» **TASK DETAILS**
Print each of the records below, leaving every word as it is.
DATA FOR PROCESSING START
Simulation summary

When cubic Ag2O (space group Pn-3m) is calculated with DFT-PBE (remark: without LO-TO splitting), the highest zone-center phonon is 515 cm⁻¹. When Ag2O (Pn-3m) is measured, the highest zone-centre phonon is 540 cm⁻¹ (powder, 300 K, far-infrared absorption).

We ran DFT-r2SCAN on B2 AlNi (space group Pm$\bar{3}$m, No. 221) (remark: without LO-TO splitting) and found that its highest zone-center phonon is 311 cm⁻¹.

We ran DFT-PBEsol on antifluorite Li2S (space group Fm-3m) (-1% biaxial strain in the (001) plane) (remark: without LO-TO splitting) and found that its highest zone-center phonon is 397 cm⁻¹. As measured, unstrained Li2S (Fm-3m) has a highest zone-centre phonon of 373 cm⁻¹ (powder, Raman spectroscopy).

When Co$_{3}$IrGeSi$_{3}$ (space group R3, No. 146) is calculated with DFT-PBEsol (remark: without LO-TO splitting), the highest zone-center phonon is 409 cm⁻¹.

When YIr2Si2 (space group I4/mmm) (at 9 GPa) is calculated with DFT (LDA) (remark: without LO-TO splitting), the highest zone-center phonon is 551 cm⁻¹.

When SnSiO$_{4}$ (space group P2, No. 3) is calculated with rigid-ion Morse (force field) (remark: without LO-TO splitting), the highest zone-center phonon is 1005 cm⁻¹.

We ran DFT-PBEsol on Li3GaN2 (space group I41/amd) (remark: without LO-TO splitting) and found that its highest zone-center phonon is 931 cm⁻¹.

We ran DFT (LDA) on magnesium beryllium nitride (MgBe$_{2}$N$_{2}$) (space group P$\bar{3}$m1, No. 164) (remark: without LO-TO splitting) and found that its highest zone-center phonon is 811 cm⁻¹.

When intermetallic MnCo$_{4}$Ni$_{3}$ (space group P$\bar{4}$m2, No. 115) is calculated with SevenNet-l3i5 (machine-learned potential) (remark: without LO-TO splitting), the highest zone-center phonon is 281 cm⁻¹.

When Al$_{3}$P$_{2}$As (space group P3m1, No. 156) (+1.5% uniaxial strain along [0001]) is calculated with GFN1-xTB (tight binding) (remark: without LO-TO splitting), the highest zone-center phonon is 401 cm⁻¹.

We ran DFT (LDA) on SiGe (space group P63mc) (-4.5% biaxial strain in the (0001) plane, other dimensions held) (remark: doubtful: differences from other cells or methods may come from unequal k-meshes, smearings or other settings; without LO-TO splitting) and found that its highest zone-center phonon is 546 cm⁻¹. As measured, Si0.5Ge0.5 (diamond-type random alloy, Fd-3m) has a highest zone-centre phonon of 490 cm⁻¹ (film, 300 K, Raman scattering).

When GeSiO4 (space group Cmmm) is calculated with DFT-r2SCAN (remark: without LO-TO splitting), the highest zone-center phonon is 906 cm⁻¹.

We ran PBE+D3(BJ) on indium nitride (InN) (at 3 GPa) (remark: without LO-TO splitting) and found that its highest zone-center phonon is 572 cm⁻¹. As measured, InN (F-43m) has a highest zone-centre phonon of 457 cm⁻¹ (film, Raman scattering).

We ran DFT (LDA) on Ni2PAs (space group P-6m2) (+3% biaxial strain in the (0001) plane, other dimensions held) (remark: without LO-TO splitting) and found that its highest zone-center phonon is 313 cm⁻¹.

When Pb4CdSe3Te2 (space group Cm) is calculated with GFN1-xTB (tight binding) (remark: without LO-TO splitting), the highest zone-center phonon is 182 cm⁻¹.

We ran DFT-PBE on Hg6S3Te2Se (space group P31m) (remark: without LO-TO splitting) and found that its highest zone-center phonon is 228 cm⁻¹.

We ran DFT-PBE on t-HfO$_{2}$ (at 4 GPa) (remark: without LO-TO splitting) and found that its highest zone-center phonon is 671 cm⁻¹. When HfO2 (P21/c) at ambient pressure is measured, the highest zone-centre phonon is 773 cm⁻¹ (Raman scattering).

We ran DFT-PBEsol on CsCl-type CoSi (space group Pm$\bar{3}$m, No. 221) (remark: without LO-TO splitting) and found that its highest zone-center phonon is 284 cm⁻¹. Experimentally, CoSi (P213) has a highest zone-centre phonon of 420 cm⁻¹ (single crystal, infrared reflectivity).

We ran DFT-r2SCAN on mercury zinc selenide (HgZnSe$_{2}$) (space group P6$_{3}$mc, No. 186) (remark: without LO-TO splitting) and found that its highest zone-center phonon is 229 cm⁻¹.

We ran DFT-r2SCAN on vanadium nitride (V$_{2}$N) (space group P$\bar{3}$m1, No. 164) (on the lattice of Ta2N) (remark: without LO-TO splitting) and found that its highest zone-center phonon is 461 cm⁻¹.

We ran PET-OMat-S (machine-learned potential) on aluminum vanadium oxide (AlVO$_{3}$) (space group Pm$\bar{3}$m, No. 221) (remark: without LO-TO splitting) and found that its highest zone-center phonon is 843 cm⁻¹.

We ran DFT (LDA) on alpha-Zr (space group P63/mmc) (remark: without LO-TO splitting) and found that its highest zone-center phonon is 170 cm⁻¹.

When CdZn4S5 (space group R3m) is calculated with Stillinger-Weber (force field) (remark: without LO-TO splitting), the highest zone-center phonon is 463 cm⁻¹.

We ran DFT-PBE on AlInPAs (space group P3m1, No. 156) (+3% uniaxial strain along [11-20]) (remark: without LO-TO splitting) and found that its highest zone-center phonon is 361 cm⁻¹.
DATA FOR PROCESSING END
» **FINAL ANSWER**
Simulation summary

When cubic Ag2O (space group Pn-3m) is calculated with DFT-PBE (remark: without LO-TO splitting), the highest zone-center phonon is 515 cm⁻¹. When Ag2O (Pn-3m) is measured, the highest zone-centre phonon is 540 cm⁻¹ (powder, 300 K, far-infrared absorption).

We ran DFT-r2SCAN on B2 AlNi (space group Pm$\bar{3}$m, No. 221) (remark: without LO-TO splitting) and found that its highest zone-center phonon is 311 cm⁻¹.

We ran DFT-PBEsol on antifluorite Li2S (space group Fm-3m) (-1% biaxial strain in the (001) plane) (remark: without LO-TO splitting) and found that its highest zone-center phonon is 397 cm⁻¹. As measured, unstrained Li2S (Fm-3m) has a highest zone-centre phonon of 373 cm⁻¹ (powder, Raman spectroscopy).

When Co$_{3}$IrGeSi$_{3}$ (space group R3, No. 146) is calculated with DFT-PBEsol (remark: without LO-TO splitting), the highest zone-center phonon is 409 cm⁻¹.

When YIr2Si2 (space group I4/mmm) (at 9 GPa) is calculated with DFT (LDA) (remark: without LO-TO splitting), the highest zone-center phonon is 551 cm⁻¹.

When SnSiO$_{4}$ (space group P2, No. 3) is calculated with rigid-ion Morse (force field) (remark: without LO-TO splitting), the highest zone-center phonon is 1005 cm⁻¹.

We ran DFT-PBEsol on Li3GaN2 (space group I41/amd) (remark: without LO-TO splitting) and found that its highest zone-center phonon is 931 cm⁻¹.

We ran DFT (LDA) on magnesium beryllium nitride (MgBe$_{2}$N$_{2}$) (space group P$\bar{3}$m1, No. 164) (remark: without LO-TO splitting) and found that its highest zone-center phonon is 811 cm⁻¹.

When intermetallic MnCo$_{4}$Ni$_{3}$ (space group P$\bar{4}$m2, No. 115) is calculated with SevenNet-l3i5 (machine-learned potential) (remark: without LO-TO splitting), the highest zone-center phonon is 281 cm⁻¹.

When Al$_{3}$P$_{2}$As (space group P3m1, No. 156) (+1.5% uniaxial strain along [0001]) is calculated with GFN1-xTB (tight binding) (remark: without LO-TO splitting), the highest zone-center phonon is 401 cm⁻¹.

We ran DFT (LDA) on SiGe (space group P63mc) (-4.5% biaxial strain in the (0001) plane, other dimensions held) (remark: doubtful: differences from other cells or methods may come from unequal k-meshes, smearings or other settings; without LO-TO splitting) and found that its highest zone-center phonon is 546 cm⁻¹. As measured, Si0.5Ge0.5 (diamond-type random alloy, Fd-3m) has a highest zone-centre phonon of 490 cm⁻¹ (film, 300 K, Raman scattering).

When GeSiO4 (space group Cmmm) is calculated with DFT-r2SCAN (remark: without LO-TO splitting), the highest zone-center phonon is 906 cm⁻¹.

We ran PBE+D3(BJ) on indium nitride (InN) (at 3 GPa) (remark: without LO-TO splitting) and found that its highest zone-center phonon is 572 cm⁻¹. As measured, InN (F-43m) has a highest zone-centre phonon of 457 cm⁻¹ (film, Raman scattering).

We ran DFT (LDA) on Ni2PAs (space group P-6m2) (+3% biaxial strain in the (0001) plane, other dimensions held) (remark: without LO-TO splitting) and found that its highest zone-center phonon is 313 cm⁻¹.

When Pb4CdSe3Te2 (space group Cm) is calculated with GFN1-xTB (tight binding) (remark: without LO-TO splitting), the highest zone-center phonon is 182 cm⁻¹.

We ran DFT-PBE on Hg6S3Te2Se (space group P31m) (remark: without LO-TO splitting) and found that its highest zone-center phonon is 228 cm⁻¹.

We ran DFT-PBE on t-HfO$_{2}$ (at 4 GPa) (remark: without LO-TO splitting) and found that its highest zone-center phonon is 671 cm⁻¹. When HfO2 (P21/c) at ambient pressure is measured, the highest zone-centre phonon is 773 cm⁻¹ (Raman scattering).

We ran DFT-PBEsol on CsCl-type CoSi (space group Pm$\bar{3}$m, No. 221) (remark: without LO-TO splitting) and found that its highest zone-center phonon is 284 cm⁻¹. Experimentally, CoSi (P213) has a highest zone-centre phonon of 420 cm⁻¹ (single crystal, infrared reflectivity).

We ran DFT-r2SCAN on mercury zinc selenide (HgZnSe$_{2}$) (space group P6$_{3}$mc, No. 186) (remark: without LO-TO splitting) and found that its highest zone-center phonon is 229 cm⁻¹.

We ran DFT-r2SCAN on vanadium nitride (V$_{2}$N) (space group P$\bar{3}$m1, No. 164) (on the lattice of Ta2N) (remark: without LO-TO splitting) and found that its highest zone-center phonon is 461 cm⁻¹.

We ran PET-OMat-S (machine-learned potential) on aluminum vanadium oxide (AlVO$_{3}$) (space group Pm$\bar{3}$m, No. 221) (remark: without LO-TO splitting) and found that its highest zone-center phonon is 843 cm⁻¹.

We ran DFT (LDA) on alpha-Zr (space group P63/mmc) (remark: without LO-TO splitting) and found that its highest zone-center phonon is 170 cm⁻¹.

When CdZn4S5 (space group R3m) is calculated with Stillinger-Weber (force field) (remark: without LO-TO splitting), the highest zone-center phonon is 463 cm⁻¹.

We ran DFT-PBE on AlInPAs (space group P3m1, No. 156) (+3% uniaxial strain along [11-20]) (remark: without LO-TO splitting) and found that its highest zone-center phonon is 361 cm⁻¹.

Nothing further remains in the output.